Martingale Characterizations of Non-Homogeneous Counting Processes and Their Fractional Variants
Kartik Tathe, Sayan Ghosh
TL;DR
The paper develops a comprehensive martingale framework for non-homogeneous counting processes and their fractional generalizations. It proves that a non-homogeneous generalized counting process (NGCP) can be represented as a weighted sum of non-homogeneous Poisson processes (NPPs) and that compensated and exponential martingale forms are interchangeable. The authors extend these characterizations to a wide family of time-changed and fractional variants, using stable, tempered stable, and mixed subordinators, and they derive analogous results for Skellam-type processes. This unified treatment provides rigorous tools for modeling non-Markovian counting phenomena in applied fields such as queueing, finance, and reliability, and clarifies the structural connections between classical and fractional counting models.
Abstract
This paper investigates the martingale characterizations of non-homogeneous counting processes and their fractional generalizations.
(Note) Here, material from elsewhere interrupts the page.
When Sc2Se2S (space group C2/m, monoclinic) is calculated with HSE06, the calculated smallest direct gap is 2.37 eV.
We ran HSE06 on chalcopyrite MgGeP2 and found that its calculated smallest direct gap is 2.11 eV. In experiments on MgGeP2 (sphalerite, F-43m), the band gap is 2.0 eV.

We show that the weighted sum of non-homogeneous Poisson processes (NPPs) is the non-homogeneous generalized counting process (NGCP). Both the compensated and exponential forms of martingale characterization for NGCP are obtained, and are shown to be equivalent. Moreover, we provide martingale characterizations for various time-changed variants of the NGCP and their Skellam versions using stable and/or inverse stable subordinators.